Welsh Tata Steel jobs 'in no immediate danger' after business value drops
There is no immediate danger to Tata Steel's 7,000 Welsh workforce from the write down of around £1bn in the value of the business.
But it is a reflection of how tough things are for the industry in Europe, and it does beg the question how long can Tata can continue to suffer losses like these?
Tata Steel's annual financial results are out next week and as part of the accounting rules governing these reports, the company has downgraded the value of the company to reflect the fall in sales.
We know its European operations are suffering heavy losses. In a statement the company said demand was down 8% in Europe over the past year, and down 30% since the start of the financial crisis.
And perhaps more worrying for the staff is that Tata expects these conditions to continue over the near and medium term.
A write-down of £1bn is a huge amount even by the standards of an Indian steel giant like Tata, which built up its European business by buying the Anglo-Dutch steel maker Corus for around £6bn in 2008.

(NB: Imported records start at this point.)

tetragonal Ta₃Ga₄Cr [I4̄] by ML-r2SCAN meta-GGA => spectral width of the indefinite-permittivity range 0.000 eV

At the ML-r2SCAN with HSE06 band edges level, As_S in Zn₃SeS₂ [Cc, monoclinic] (defect formation energy minimized over growth conditions) (remark: further charges may be stable) shows a midgap formation energy of 0.5 eV.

Neural-network predictions for real and hypothetical materials

1. cobalt(II) metaphosphate (CoP2O6) (P-31m, No. 162): ML-PBEsol+U (remark: without LO-TO splitting) highest-frequency Γ mode without LO–TO splitting 961 cm^-1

Estimates from a network trained on simulations (not first-principles results)

Mg8Zn2SeS9 (P4mm), Fe on Mg's site, in the growth that favours it most | ML-r2SCAN+rVV10 with HSE06 band edges (remark: further charges may be stable) | defect formation energy E^f for a mid-gap Fermi level 0.27 eV
trigonal CsGaMo2O8 (P-3m1) | ML-r2SCAN+rVV10 | elastic shear modulus 23.9 GPa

Formula	Functional	Remark	Electron barrier [eV]
Fm-3m ScS (100) contact to P4mm PbTiO₃ (210)	ML-r2SCAN+rVV10 with HSE06 band edges	this method failed a lab check	0.2
Fm-3m NbC (100) contact to Pa-3 PtAs₂ (100)	ML-r2SCAN+rVV10 with HSE06 band edges	this method failed a lab check	0.3
Pm-3m YB₆ (110) contact to I4/mmm Ba₂ZnN₂ (001)	ML-r2SCAN+rVV10 with HSE06 band edges	this method failed a lab check	0.3
Fm-3m Au (110) contact to C2/c LaNbO₄ (010)	ML-r2SCAN+rVV10 with HSE06 band edges	this method failed a lab check	1.6
I4/mmm ZrAl₃ (001) contact to Fm-3m PbS (100)	ML-r2SCAN+rVV10 with HSE06 band edges	this method failed a lab check	0.0
Pm-3m TiRu (110) contact to R-3 CaPdF₆ (11-20)	ML-r2SCAN+rVV10 with HSE06 band edges	this method failed a lab check	0.8
Fm-3m Al(100) on Fm-3m BaO(100)	ML-r2SCAN+rVV10 with HSE06 band edges	this method failed a lab check	0.4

Wales accounts for a huge part of the business. Port Talbot is its second largest plant in Europe. It is already in the process of shedding 500 jobs while at the same time it has just begun production at a new £185m blast furnace which was the biggest investment at the site in decades.

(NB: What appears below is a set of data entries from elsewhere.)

compound  symmetry  method  result
orthorhombic Ba3CrO4  P2_12_12_1  ML-r²SCAN+U and HSE06  ε∞ 4.2
SnS  Cmcm  ML-DFT-r2SCAN  ε∞ 15
monoclinic Cu3Ni2O6Ta  C2/m  ML-DFT-HSE06  ε∞ 5.3
AlGaAg4B2Te4O4  P-1  ML-DFT-r2SCAN  ε∞ 7.0
monoclinic Dy2NiO6Pt  P2_1/c  ML-DFT-HSE06  ε∞ 5.1
monoclinic Bi2MnO4  C2/m  ML-DFT-r2SCAN  r2SCAN electronic dielectric constant 6.0
tetragonal I6N4O5Y4Zr4  P-4m2  ML-DFT-r2SCAN  r2SCAN electronic dielectric constant 5.2
triclinic AgCaO8W2  P-1  ML-DFT-r2SCAN  ε∞ 6.4
tetragonal Ca9Cs6Eu3P4Sb6  P-4m2  ML-DFT-HSE06  ε∞ 5.7
tetragonal ordered Mg0.5Zn0.5BeTe2  I-4  ML-DFT-r2SCAN  r2SCAN electronic dielectric constant 6.6
monoclinic MnO10Si2V2  P2_1/c  ML-r²SCAN+U and HSE06  ε∞ 3.8
monoclinic Ca3Ir2MoO12  P2_1/c  ML-DFT-r2SCAN  ε∞ 9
Estimates, from a fitted model

# ML-estimated static dielectric constant; ML-estimated compression modulus [GPa]
TlPPbO4 21.6, 29.5
Mn2CoSi2O7 9.1, 126
Er0.97Ca0.03MnO3 17.4, 176
Ba2LuNbLa0.0178Pr0.0002O6.036 38.5, 150
Mn2CuSn2B2O10 11.2, 141
Cd2Ti7O15 26.8, 163
Sc0.6Al0.4N 29.7, 200
CsO4VZn 7.9, 34.0
Li2Mg2Se3O12 7.2, 55
Ba5Ta2V2O15 16.8, 77
BaTi2PbO6 327, 101
Ca4LaB3C2S13 10.7, 43.8
Ba1.92MgCe0.04La0.0016Nd0.0384Ge2O7 8.8, 84
Na2W2O5 14.1, 126
Pb0.24Ca2.76Nb2ZnO9 41.6, 145
Sr2PrNbS6 28.4, 65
TiAl₂O₅ in P-1, #2 was studied in ML-r2SCAN, where its ε_s equals 14.1.
A Pb-on-In antisite defect in In₃PbO₆ in R-3, #148 was studied in ML-HSE06 (remark: further charges may be stable), where its acceptor level (-/0) above E_v equals 0.79 eV.
Within ML-r²SCAN+rVV10, La4GaTe3 in Cmmm is found to have an estimated E_g of 0.00 eV.
Within ML-r2SCAN, Ag₂AuPt in P-3m1, #164 is found to have a bare plasma frequency ω_pl of 7.19 eV.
IrNa$_{4}$S$_{4}$ (space group I4/m) / ML-r2SCAN and HSE06 / total (electronic + ionic) dielectric constant: 9.5
amorphous Ge–Sb–Te–Se (15 at.% Ge, 16 at.% Sb, 11 at.% Te and 58 at.% Se) / ML-r2SCAN with HSE06's shift (remark: a learned potential made the glass; this method failed a lab check) / predicted Tauc band gap: 1.41 eV
GaY$_{2}$KS$_{5}$ (space group I4/mcm), neutral sulfur-site vacancy, S-rich / ML-DFT-r2SCAN / ΔE$_{f}$: 2.63 eV
bismuth disulfide(310) surface (space group C2/m), from the bulk band edges / ML-DFT-HSE06 / ionisation energy: 5.68 eV
AlSi4N2H4Br3 (space group R-3m) / ML-r2SCAN+rVV10 (remark: without LO-TO splitting) / maximum zone-center phonon frequency (no LO-TO splitting): 2404 cm⁻¹
interface of PbTi$_{0.25}$Ge$_{0.75}$O$_{3}$ with KTaO$_{3}$ grown on La$_{0.5}$Bi$_{0.5}$AlO$_{3}$(001) / an ML model of a dielectric-dependent hybrid with spin–orbit coupling (remark: this method failed a lab check) / valence band offset E$_{v}$(PbTi$_{0.25}$Ge$_{0.75}$O$_{3}$) − E$_{v}$(KTaO$_{3}$): 1.17 eV
amorphous C79P14B7 / ML-DFT-r2SCAN (remark: a learned potential made the glass) / formation energy E$_{f}$: 0.27 eV atom⁻¹
FeCoSi(11$\bar{2}$0) surface (space group P3m1) / ML-RPBE / DFT-RPBE adsorption energy E$_{ads}$ of N: -0.19 eV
crystal & space group & system & functional & result \\
\hline
SrCd$_{2}$SnN & P4/mmm & - & ML-r²SCAN+rVV10 & resistivity × MFP, worst axis 35 ×10⁻¹⁶ Ω m² \\
HfCrInC & P$\bar{6}$m2 & - & ML-r2SCAN & incompressibility K 125 GPa \\
Na$_{3}$Ge$_{5}$SbO$_{14}$ & P321 & for T = 300 K & ML-r2SCAN & thermal-conductivity-weighted median phonon group velocity 2.2 km s⁻¹ \\
SrGa2O4 & P21 & - & ML-r2SCAN & C$_{44}$ 40 GPa \\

Output of a DFT surrogate for known or invented materials (not calculations).

| Formula | Theory | Remark | Effective workfunction Φ_eff [eV] |
|---|---|---|---|
| Ti3Ru on amorphous HfSiO4 | ML-DFT-r2SCAN | a learned potential made the glass; this method failed a lab check | 3.96 |
| Mg3Be in contact with a-ZrO2, interfacial oxygen 2 nm⁻² | ML-DFT-r2SCAN | a learned potential made the glass; this method failed a lab check | 3.50 |
| La3Al in contact with a-Al2O3, interfacial oxygen 4.5 nm⁻² | ML-DFT-r2SCAN | a learned potential made the glass; this method failed a lab check | 3.19 |
| largely disordered Zn in contact with a-HfO2, interfacial oxygen 2 nm⁻² | ML-DFT-r2SCAN | a learned potential made the glass; this method failed a lab check | 4.29 |
| Cd3Al in contact with a-Al2O3 | ML-DFT-r2SCAN | a learned potential made the glass; this method failed a lab check | 3.74 |
| crystalline Mo3Ta in contact with a-ZrO2, interfacial oxygen 7 nm⁻² | ML-DFT-r2SCAN | a learned potential made the glass; this method failed a lab check | 4.21 |
| Al on amorphous ZrO2 | ML-DFT-r2SCAN | a learned potential made the glass; this method failed a lab check | 3.65 |
| W3Ti in contact with a-HfSiO4 | ML-DFT-r2SCAN | a learned potential made the glass; this method failed a lab check | 4.09 |
| W3Bi in contact with a-Al2O3 | ML-DFT-r2SCAN | a learned potential made the glass; this method failed a lab check | 4.28 |
| NbNi in contact with a-Al2O3 | ML-DFT-r2SCAN | a learned potential made the glass; this method failed a lab check | 4.03 |
| TiZr on amorphous SiO2 | ML-DFT-r2SCAN | a learned potential made the glass; this method failed a lab check | 3.69 |
| Y3Cd in contact with a-HfO2 | ML-DFT-r2SCAN | a learned potential made the glass; this method failed a lab check | 3.29 |
| largely disordered Nb3Pt in contact with a-Al2O3 | ML-DFT-r2SCAN | a learned potential made the glass; this method failed a lab check | 4.06 |
| crystalline HfC in contact with a-SiO2 | ML-DFT-r2SCAN | a learned potential made the glass; this method failed a lab check | 4.30 |
| Lu in contact with a-Al2O3 | ML-DFT-r2SCAN | a learned potential made the glass; this method failed a lab check | 3.41 |
| largely disordered TiTa on amorphous SiO2 | ML-DFT-r2SCAN | a learned potential made the glass; this method failed a lab check | 3.79 |
| Ru3V in contact with a-HfSiO4 | ML-DFT-r2SCAN | a learned potential made the glass; this method failed a lab check | 4.46 |
| RuHf in contact with a-Al2O3 | ML-DFT-r2SCAN | a learned potential made the glass; this method failed a lab check | 3.79 |
| crystalline IrN in contact with a-ZrO2, interfacial oxygen 7 nm⁻² | ML-DFT-r2SCAN | a learned potential made the glass; this method failed a lab check | 5.55 |
| Zr3Y in contact with a-HfSiO4 | ML-DFT-r2SCAN | a learned potential made the glass; this method failed a lab check | 3.75 |
| crystalline Ir3Ta in contact with a-ZrO2 | ML-DFT-r2SCAN | a learned potential made the glass; this method failed a lab check | 4.44 |
| Ni3Ba in contact with a-HfO2 | ML-DFT-r2SCAN | a learned potential made the glass; this method failed a lab check | 3.41 |
| largely disordered NiTl in contact with a-HfSiO4, interfacial oxygen 4.5 nm⁻² | ML-DFT-r2SCAN | a learned potential made the glass; this method failed a lab check | 4.88 |
| crystalline Hf3ZrC4 in contact with a-Al2O3, interfacial oxygen 2 nm⁻² | ML-DFT-r2SCAN | a learned potential made the glass; this method failed a lab check | 3.65 |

Task: estimate the ML-r²SCAN result for a (100)-oriented surface of AlSi₃O [Pm-3m, no. 221].
Answer: surface energy γ 0.7 J/m²

Task: estimate the ML-r²SCAN result for the (11-1) surface of SrY2In4As2Pt4 [P1].
Answer: surface energy γ 1.0 J/m²

Q: What does ML-r²SCAN give for a (310)-oriented surface of Al₂Zr₃Y₆Si₁₂ [P4/mbm, no. 127]?
A: The surface energy γ is 1.4 J/m².

Task: estimate the ML-r²SCAN result for a (010)-oriented surface of Cu₂Sc₇Te₂ [Imm2, no. 44].
Answer: surface energy γ 0.9 J/m²

Q: What does ML-r2SCAN+U give for a (10-10)-oriented surface of FeMgO₂ [P3₂21, no. 154]?
A: The surface energy γ is 1.3 J/m².

Q: What does ML-r²SCAN give for a (100)-oriented surface of Ir₂AuGa [P4/mmm, no. 123]?
A: The surface energy γ is 1.7 J/m².

Task: estimate the ML-r²SCAN result for a (110)-oriented surface of Pt₅Ga₂Mg₂Y [P-1, no. 2].
Answer: surface energy γ 1.3 J/m²

Q: What does ML-r²SCAN give for a (010)-oriented surface of V₄Hf₅Zr [Amm2, no. 38]?
A: The surface energy γ is 1.9 J/m².

Task: estimate the ML-r2SCAN+rVV10 result for the (100) surface of CsPbPS4 [Pnma].
Answer: surface energy γ 0.3 J/m²

Q: What does ML-r2SCAN+rVV10 give for a (001)-oriented surface of WZr₂O₇ [P2₁, no. 4]?
A: The surface energy γ is 1.0 J/m².

Q: What does ML-r²SCAN give for a (100)-oriented surface of NbTiAlO₆ [Pc, no. 7]?
A: The surface energy γ is 1.2 J/m².

Q: What does ML-r²SCAN give for the (110) surface of AgHg3 [I4/mmm]?
A: The surface energy γ is 0.3 J/m².

Q: What does ML-r2SCAN+rVV10 give for a (010)-oriented surface of Pt₁₆VSn₁₁Pb₄ [Cm, no. 8]?
A: The surface energy γ is 1.3 J/m².

Task: estimate the ML-r²SCAN result for a (110)-oriented surface of Al₇NiLa₂ [I4₁md, no. 109].
Answer: surface energy γ 1.3 J/m²

Q: What does ML-r2SCAN+rVV10 give for the (11-1) surface of C2H4O2N2 [P21/c]?
A: The surface energy γ is 0.3 J/m².

Task: estimate the ML-r²SCAN result for a (1-11)-oriented surface of Os₂Ni₈Mn₂Ti₂Ta [P1, no. 1].
Answer: surface energy γ 2.4 J/m²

Having spoken to workers and union officials in recent months, the big hope is that kind of investment will help secure the future of the operation under Tata.

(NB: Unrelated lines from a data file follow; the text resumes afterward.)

Estimates, from a fitted model

Columns: ML-estimated total thermal conductivity [W/m·K]; ML-estimated heat of formation [eV atom⁻¹]; ML-estimated Debye temperature θ_D [K]; ML-estimated average atomic volume [Å³]; ML-estimated bulk modulus [GPa]
CaRhSb2 is 11.6, -0.77, 247, 23.4, 77
Na1.28YAg1.72Cl6 is 0.479, -1.80, 176, 25.1, 24
Al0.51Ga0.49N is 47.3, -1.21, 751, 10.92, 210
RbSe2Co is 2.00, -0.74, 197, 26.7, 30
YbMg0.6Sc1.4Sb2 is 1.68, -1.01, 247, 25.9, 58
LiS is 2.45, -1.14, 401, 16.98, 32
cubic Cd0.71Hg0.29Te (No. 216) is 1.34, -0.40, 150, 33.4, 40
Ba3Sb2 is 0.95, -1.19, 158, 42.0, 29
Zr2Cu3S7 is 1.49, -1.08, 287, 19.33, 61
cubic Ge0.896Sn0.0996Te (No. 225) is 1.43, -0.20, 218, 27.6, 37
AlTe3Si is 1.24, -0.37, 190, 29.3, 32
BaMg3Br8 is 0.76, -1.99, 171, 29.9, 21
ScTe0.04Se0.96 is 9.9, -1.86, 330, 20.4, 90
KNa9O5 is 3.59, -1.43, 456, 14.93, 49
K2Al2As3 is 2.40, -0.70, 249, 26.5, 32
AgBr0.05Cl0.95 is 0.67, -0.65, 157, 21.7, 43
Eu2AgAu3 is 22.3, -0.65, 159, 23.6, 61
GaClO is 6.4, -1.89, 280, 18.45, 32
YCd3NiAs7 is 1.44, -0.38, 246, 21.6, 74
Rb4Sb2Br7Cl3 is 0.351, -1.41, 136, 35.5, 13
CaBe2Sb2 is 7.3, -0.43, 320, 21.7, 57
NaTlI2 is 0.369, -1.01, 115, 37.2, 14
BaCr4Te7 is 1.04, -0.62, 202, 26.6, 44
As1.12Pt0.49Ir0.49Sb0.9 is 6.0, -0.50, 318, 19.65, 160
La3TlBi6Te12Se2 is 0.59, -0.70, 163, 33.2, 38
CuSbGa2 is 34.8, -0.12, 269, 20.6, 67
Mg2Ge0.28Si0.72 is 4.00, -0.27, 541, 21.4, 54
SrGeCu is 20.5, -0.44, 264, 23.5, 57
hexagonal Zn1.07Cu0.0005O0.9295 (No. 186) is 33.9, -1.77, 420, 12.11, 140
Cu3NbS1.8Se2.2 is 2.82, -0.64, 264, 21.4, 42
CsZrSe3 is 0.69, -1.51, 171, 31.7, 26
BiGeO3 is 2.44, -1.54, 298, 15.01, 70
# Properties predicted by machine learning for known or invented materials

Q: What does ML-r2SCAN+rVV10 give for GaCrS3 (P31c, trigonal)?
A: The estimated electronic band gap is 1.5 eV.

Q: What does ML-r2SCAN+rVV10 give for 1L-SnO/Ti2CCl2?
A: The unrelaxed separation energy per unit area is 0.2 J/m^2.

Q: What does ML-HSE06 give for amorphous Sb6Se78Si16 (remark: a learned potential made the glass)?
A: The estimated bandgap energy with band tails omitted is 2.3 eV.

Q: What does ML-r2SCAN+rVV10 give for Fm-3m TbAs(100) on R-3m NaYS2(10-14), fit 2 (remark: this method failed a lab check)?
A: The work of separation per unit area is 0.8 J/m^2.

Q: What does ML-rev-vdW-DF2 give for a (11-21) slab of Al2As2Te5 (P-3m1, trigonal)?
A: The work function Φ is 4.7 eV.

Task: estimate the ML-r2SCAN result for a (1 1 0) slab of LiTa3Al4 (Im-3m, cubic).
Answer: surface energy 1.6 J/m^2

Q: What does ML-r2SCAN give for BaSr3Ni4Pt2 (P4/nmm)?
A: The electrical resistivity at 300 K is 34 μΩ·cm.

Task: estimate the ML-r2SCAN+U result for NiTiF6 (R-3, rhombohedral) (for T = 300 K).
Answer: lattice thermal conductivity κl in the absence of isotopic disorder 6 W/m-K

Q: What does ML-r2SCAN+U give for a (11-23) slab of Sr9Ni7O21 (R-3c, rhombohedral)?
A: The ionization energy is 4.5 eV.

Task: estimate the ML-r2SCAN+rVV10 result for LaCaMgBi2 (Cmc2_1, orthorhombic) (remark: without LO-TO splitting).
Answer: highest optical phonon frequency at Γ 242 1/cm

Q: What does ML-r2SCAN give for LaCa2Al2 (P6_3/mmc, hexagonal)?
A: The intraband plasma frequency is 2.3 eV.

Task: estimate the ML-r2SCAN result for SrBr2·2H2O (C2/c, monoclinic) (for T = 300 K).
Answer: lattice thermal conductivity κl in the absence of isotopic disorder 1.1 W/m-K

Estimates, from a fitted model

ML-estimated band gap [eV]
Co3Ca3B2C12N14: 4.66
Al0.5Y1.5SiO5: 7.01
CsHoZnTe0.09Se2.91: 2.38
KSmSiSe4: 2.60
ZnGdNa2KSe4: 2.56
Fe2SrBa2O6: 2.31
Sb2Se1.31S1.69: 1.41
As1.2Cu3P0.8O8: 2.74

Peter Brennan, an assistant editor at Platts, a news organisation which covers the steel industry, said: "I was in India a couple of weeks ago and there was a lot of debate and speculation that Tata is already talking to banks trying to find a buyer for its European operations because it is doing so poorly financially as you can see with this write down.
"But in Europe itself I've heard none of that and if you look at the levels of investment at Port Talbot there's nothing to suggest that Tata steel is looking to part with its European operations as of yet."
Tata Steel is not alone in facing problems in Europe. ArcelorMittal, the world's biggest steel producer, wrote down about £2.6bn from its European operations at the end of last year.